In particular I expect that named constants are an important use case
(e.g. all of sre_compile.py uses names to compare the op with). The
compiler can't really tell with any degree of certainty that a name
won't ever be rebound (it would take a pretty smart global code
analyzer to prove that).

> That would neatly dispense with some proposed hypergeneralizations and
> keep the discussion focused.
>
>
> >>  Given:
> >>
> >>  switch x:
> >>     case 1:  one()
> >>     case 2:  two()
> >>     case 3:  three()
> >>     default:  too_many()
> >>
> >> Do we require that x be hashable so that the compiler can use a lookup
> >> table?
> >
> >
> > That's a good question. We could define switch/case in terms of a hash
> > table created by the compiler, and then raising an exception if x is
> > unhashable is fair game.
>
>
> +1
>
> > Or we could define it in terms of successive
> > '==' comparisons, and then the compiler would have to create code for
> > a slow path in case x is unhashable.
>
> Too perilous.  I would not like to put us in a position of generating
> duplicate code or funky new opcodes for the case suites.  Also, it is
> better for the user to know that __hash__ is going to be called, that
> the default-clause will execute when the key in not found, and that a
> KeyError would be raised if x is unhashable.  This is simple,
> explainable, consistent behavior.  Besides, if we've agreed that the
> case values are required to be constants, then there isn't much in the
> way of use cases for x being unhashable.

Well, the hypothetical use case is one where we have an arbitrary
object of unknown origin or type, and we want to special-case
treatment for a few known values.

I wonder if there should be two default clauses, or some other
syntactic way to indicate whether we expect all x to be hashable?

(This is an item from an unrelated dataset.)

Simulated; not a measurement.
{"material": "amorphous Si₆₉Mg₂₃B₈ oxynitride with 5% N", "family": "silicate glasses and oxynitrides", "design": {"base": "Si", "second": "B", "second_percent": 8, "third": "Mg", "third_percent": 23, "fourth": null, "fourth_percent": 0, "nitrogen": 5}, "nominal_atomic_percent": {"B": 2.98, "Mg": 8.56, "N": 3.14, "O": 59.66, "Si": 25.67}, "method": "One cell of this glass, which learned potentials quenched from the melt and DFT then relaxed. One cell's values scatter about the glass's. Springs kept the hot anions from pairing. So fast a quench leaves more disorder than a real glass has, and the composition may really crystallise or unmix. VASP then calculated the cells in r²SCAN+rVV10 at one k-point, without spin. A cell counts as relaxed if no force is over 0.15 eV/Å. A learned potential proposes how the ions follow a strain or a field, and directions in which it slides are pinned. That can leave one cell's modulus a fifth too high. The moduli are Voigt's averages, an upper bound. Neighbours are counted within 1.32 times the cation's usual distance to its three nearest anions, and their means are over the cations. The mean bond length averages each kind of bond's median. The formation energy is from the elements' crystals and molecules, whose runs had their own cutoff and k-meshes, with no correction. The electrons' responses are plain r²SCAN's. The spectrum is of independent electrons on a finer mesh, with the empty bands raised by HSE06's shift. Tauc's line is fitted where α is 30,000 to 200,000 per cm, and no gap is given where it ends well below the cells' lowest transitions. The index is at 633 nm, from ε∞ in a finite field, with that spectrum's dispersion.", "check_against_measurements": {"summary": "Against measurements on dense films and bulk glasses of oxides and oxynitrides, this method's mean error, and its root-mean-square error in a change, were: density 1% low and 5% (45 cases); Young's modulus 18% low and 21% (29 cases); index 1% high and 3% (34 cases); dielectric constant κ 3% low and 37% (76 cases); Tauc gap 13% low and 23% (31 cases, and 1 with no value). Over amorphous materials of all sorts, they were 1% high and 2% for 50 bond lengths, and 1% high and 13% for 53 coordination numbers. No formation energy or thermal conductivity was compared.", "properties": {"density": {"bar": "met", "least_change_taken_as_resolved": "12%"}, "Young's modulus": {"bar": "missed, with an error in a change of 21% (23% among films), against a bar of 11% and 64% for predicting no change", "least_change_taken_as_resolved": "26%"}, "refractive index": {"bar": "missed, with an error in a change of 4.1% among films, against a bar of 3.5% and 19% for predicting no change", "least_change_taken_as_resolved": "7%"}, "dielectric constant κ": {"bar": "missed, with an error in a change of 37% (45% among films), against a bar of 15% and 90% for predicting no change", "least_change_taken_as_resolved": "57%"}, "Tauc gap": {"bar": "missed, with an error in a change of 23%, against a bar of 9% and 39% for predicting no change", "least_change_taken_as_resolved": "26%"}, "mean bond length": {"bar": "missed, with an error in a change of 2.7% among films, against a bar of 2% and 22% for predicting no change", "least_change_taken_as_resolved": "4%"}, "mean coordination number": {"bar": "missed, with an error in a change of 13% (15% among films), against a bar of 10% and 69% for predicting no change", "least_change_taken_as_resolved": "17%"}}}, "atoms_in_the_cell": {"B": 3, "Mg": 9, "N": 3, "O": 59, "Si": 25}, "density_g_per_cm3": 2.492, "youngs_modulus_gpa": 76.884, "mean_coordination": 4.108, "mean_bond_length_angstrom": 1.724, "formation_energy_ev_per_atom": -2.837, "bulk_modulus_gpa": 49.423, "shear_modulus_gpa": 30.984, "failures": [], "structure_from_the_learned_potential": {"cubic_cell_side_angstrom": 10.902, "positions_angstrom": {"B": [[9.286, 2.117, 7.144], [0.026, 1.532, 4.956], [8.428, 7.1, 5.125]], "Mg": [[6.519, 9.165, 5.98], [0.163, 10.338, 2.663], [3.417, 6.069, 1.023], [0.154, 6.454, 5.291], [5.041, 6.6, 4.362], [9.136, 10.686, 5.463], [4.482, 2.969, 8.09], [2.791, 9.767, 0.059], [5.278, 4.591, 10.353]], "N": [[1.494, 1.768, 5.493], [4.098, 8.044, 5.459], [5.399, 5.083, 5.736]], "O": [[6.132, 8.752, 0.326], [2.161, 3.469, 3.328], [7.504, 5.352, 7.507], [2.431, 5.307, 5.277], [4.014, 2.793, 4.911], [10.433, 1.378, 1.654], [5.402, 2.6, 9.776], [5.861, 2.445, 6.518], [3.303, 0.803, 7.676], [10.049, 6.609, 1.589], [8.038, 1.602, 7.534], [9.224, 6.751, 6.268], [6.327, 2.969, 1.299], [10.58, 2.608, 4.048], [6.419, 3.381, 3.99], [1.736, 9.698, 9.45], [6.534, 0.549, 0.309], [9.255, 6.937, 4.02], [5.729, 10.816, 7.311], [1.234, 5.148, 0.943], [2.999, 6.456, 7.539], [1.587, 2.539, 0.481], [3.017, 1.021, 3.332], [4.16, 1.578, 0.95], [5.477, 6.17, 0.645], [5.158, 7.866, 2.642], [0.906, 4.103, 9.444], [5.591, 7.179, 7.473], [1.467, 10.79, 1.167], [9.997, 9.629, 8.933], [0.705, 5.093, 6.989], [7.179, 0.259, 5.312], [2.607, 8.868, 3.42], [3.493, 5.787, 2.977], [9.904, 3.104, 7.856], [2.588, 10.232, 5.705], [9.808, 5.585, 8.666], [9.628, 9.087, 2.512], [2.894, 3.719, 7.444], [3.832, 8.993, 7.921], [9.956, 3.99, 1.975], [9.823, 1.556, 6.043], [8.297, 7.636, 8.672], [7.602, 7.31, 1.956], [3.328, 4.509, 10.715], [0.131, 0.874, 9.968], [3.106, 8.005, 0.961], [5.241, 4.773, 8.474], [5.692, 1.083, 2.991], [4.181, 10.127, 1.798], [7.174, 7.535, 5.075], [0.709, 0.165, 7.479], [0.748, 5.608, 3.419], [1.228, 7.975, 5.444], [4.725, 10.454, 9.728], [8.272, 2.037, 2.803], [8.36, 9.487, 6.84], [7.382, 9.952, 9.273], [10.707, 0.215, 4.387]], "Si": [[4.32, 10.493, 8.124], [10.887, 5.31, 1.971], [2.296, 5.031, 3.712], [6.241, 10.103, 10.374], [5.417, 3.498, 5.27], [5.61, 1.893, 0.262], [1.807, 4.011, 10.776], [2.616, 2.259, 4.322], [0.726, 1.173, 0.534], [3.724, 8.64, 2.298], [8.547, 9.219, 8.41], [8.697, 6.354, 7.81], [2.388, 5.079, 6.888], [6.145, 7.466, 1.313], [6.702, 2.353, 2.788], [9.811, 2.513, 2.657], [2.567, 8.728, 5.074], [9.117, 7.608, 2.48], [4.052, 7.619, 7.083], [6.768, 1.067, 6.63], [5.909, 5.558, 7.27], [1.99, 0.542, 6.579], [0.467, 10.49, 8.988], [4.236, 0.754, 2.339], [10.796, 4.385, 8.24]]}}, "structure_relaxed_by_dft": {"cubic_cell_side_angstrom": 10.892, "positions_angstrom": {"B": [[9.277, 2.108, 7.137], [0.021, 1.529, 4.954], [8.432, 7.112, 5.116]], "Mg": [[6.499, 9.169, 5.959], [0.175, 10.325, 2.655], [3.417, 6.057, 1.019], [0.149, 6.455, 5.289], [5.025, 6.59, 4.357], [9.105, 10.68, 5.416], [4.486, 2.986, 8.106], [2.787, 9.734, 0.056], [5.293, 4.591, 10.351]], "N": [[1.488, 1.773, 5.495], [4.097, 8.049, 5.453], [5.365, 5.079, 5.736]], "O": [[6.127, 8.743, 0.338], [2.161, 3.466, 3.321], [7.508, 5.34, 7.454], [2.426, 5.299, 5.274], [4.012, 2.773, 4.903], [10.435, 1.381, 1.653], [5.418, 2.596, 9.77], [5.847, 2.453, 6.528], [3.292, 0.807, 7.683], [10.048, 6.607, 1.575], [8.026, 1.599, 7.533], [9.233, 6.755, 6.259], [6.322, 2.968, 1.313], [10.568, 2.613, 4.047], [6.416, 3.373, 4.001], [1.739, 9.688, 9.428], [6.543, 0.546, 0.318], [9.266, 6.952, 4.01], [5.716, 10.814, 7.311], [1.246, 5.133, 0.951], [3.0, 6.457, 7.527], [1.605, 2.526, 0.478], [2.996, 1.014, 3.321], [4.16, 1.575, 0.942], [5.47, 6.16, 0.655], [5.15, 7.857, 2.649], [0.906, 4.1, 9.443], [5.598, 7.18, 7.46], [1.472, 10.768, 1.158], [9.979, 9.616, 8.933], [0.707, 5.096, 6.987], [7.153, 0.276, 5.298], [2.592, 8.857, 3.418], [3.489, 5.787, 2.975], [9.908, 3.092, 7.845], [2.587, 10.233, 5.704], [9.79, 5.57, 8.663], [9.61, 9.096, 2.477], [2.892, 3.711, 7.448], [3.836, 8.985, 7.92], [9.939, 3.992, 1.972], [9.803, 1.546, 6.03], [8.282, 7.626, 8.648], [7.595, 7.287, 1.971], [3.34, 4.498, 10.696], [0.133, 0.871, 9.956], [3.1, 7.985, 0.962], [5.253, 4.78, 8.475], [5.678, 1.074, 2.992], [4.169, 10.111, 1.795], [7.178, 7.545, 5.069], [0.697, 0.172, 7.472], [0.742, 5.607, 3.42], [1.227, 7.972, 5.46], [4.719, 10.441, 9.735], [8.267, 2.021, 2.807], [8.344, 9.493, 6.821], [7.365, 9.937, 9.256], [10.7, 0.212, 4.372]], "Si": [[4.311, 10.489, 8.13], [10.879, 5.306, 1.967], [2.29, 5.027, 3.709], [6.239, 10.09, 10.372], [5.403, 3.494, 5.271], [5.617, 1.891, 0.269], [1.819, 3.999, 10.766], [2.607, 2.252, 4.316], [0.732, 1.167, 0.532], [3.713, 8.626, 2.302], [8.533, 9.211, 8.391], [8.693, 6.343, 7.79], [2.391, 5.075, 6.885], [6.14, 7.457, 1.324], [6.698, 2.341, 2.8], [9.803, 2.51, 2.653], [2.563, 8.727, 5.074], [9.114, 7.608, 2.464], [4.059, 7.617, 7.075], [6.753, 1.072, 6.631], [5.908, 5.557, 7.256], [1.985, 0.55, 6.581], [0.46, 10.475, 8.976], [4.221, 0.75, 2.333], [10.789, 4.378, 8.235]]}}, "run_times": ["melt and quench on the learned potential PET-MAD-S 1.6 (with VASP's single points, to correct its pressure), 6 runs (97 to 102 atoms): 2,776 to 3,602 s each on 4 vCPUs (Intel Xeon).", "r²SCAN+rVV10 relaxation in VASP, 6 runs (97 to 102 atoms): 209 to 412 s each on 16 vCPUs (AMD EPYC, Intel Xeon).", "r²SCAN response to a field in VASP, 4 runs (97 to 102 atoms): 581 to 1,886 s each on 16 vCPUs (AMD EPYC, Intel Xeon).", "r²SCAN+rVV10 force constants in VASP, 4 runs (97 to 102 atoms): 391 to 982 s each on 16 vCPUs (AMD EPYC, Intel Xeon).", "r²SCAN+rVV10 elastic constants in VASP, 6 runs (97 to 102 atoms): 545 to 1,047 s each on 16 vCPUs (AMD EPYC, Intel Xeon).", "HSE06 levels in VASP, 4 runs (97 to 102 atoms): 104 to 149 s each on 16 vCPUs (AMD EPYC, Intel Xeon).", "r²SCAN optical spectrum in VASP, 4 runs (97 to 102 atoms): 282 to 427 s each on 16 vCPUs (AMD EPYC, Intel Xeon)."]}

OTOH maybe doign the simplest thing that could possibly work is the
right thing here, so I'm not going to push back hard. I guess
practicality beats purity and all that.

Actually there are quiet a few zen of Python rules that endorse the
view that requiring x to be hashable is Pythonic, so I'm being swayed
as I write this. ;-)

> > I don't think I'm in favor of
> > always taking the default path when x is unhashable; that would cause
> > some surprises if an object defines __eq__ to be equal to ints (say)
> > but not __hash__.
>
>
> That would be unpleasant.
>
>
> >
> > Note that we currently don't have a strong test for hashable; it's
> > basically "if hash(x) doesn't raise an exception" which means that we
> > would have to catch this exception (or perhaps only TypeError) in
> > order to implement the slow path for the successive-comparisons
> > semantics.
> >
> > I note that C doesn't require any particular implementation for
> > switch/case; there's no rule that says the numbers must fit in an
> > array of pointers or anything like that. So I would be careful before
> > we define this in terms of hash tables. OTOH the hash table semantics
> > don't require us to commit to a definition of hashable, which is an
> > advantage.
> >
> > How's that for a wishy-washy answer. :-)
> >
> Perfect.  Wishy-washy answers reflect an open mind and they contain the
> seeds of complete agreement.

Thanks. Lawyers have different reasons for being wishy-washy but among
geeks there can be clarity in wshy-washiness. :-)

> My thought is that we *should* define switching in terms of hash
> tables.  It builds off of existing knowledge and therefore has a near
> zero learning curve.  The implementation is straight-forward and there
> are none of the hidden surprises that we would have with
> fastpath/slowpath approaches which use different underlying magic
> methods and do not guarantee order of execution.

I'm not so sure about there being no hidden surprises. I betcha that
there are quire a few bits of code that curerntly use the if/elif
style and seem to beg for a switch statement that depend on the
ordering of the tests. A typical example would be to have one of the
earlier tests express an exception to a later test that is a range
test. (Surely we're going to support range tests... sre_compile.py
uses 'in' almost as often as 'is'.)

> If use cases eventually emerge for an alternative path using successive
> == comparisons, then it can always be considered and added later.  For
> now, YAGNI (neither the functionality, nor the implementation headaches,
> nor the complexity of explaining what it does under all the various cases).

I say, let someone give a complete implementation a try, and then try
to modify as much standard library code as possible to use it. Then
report back. That would be a very interesting experiment to do. (And
thanks for the pointer to sre_compile.py as a use case!)

-- 
--Guido van Rossum (home page: http://www.python.org/~guido/)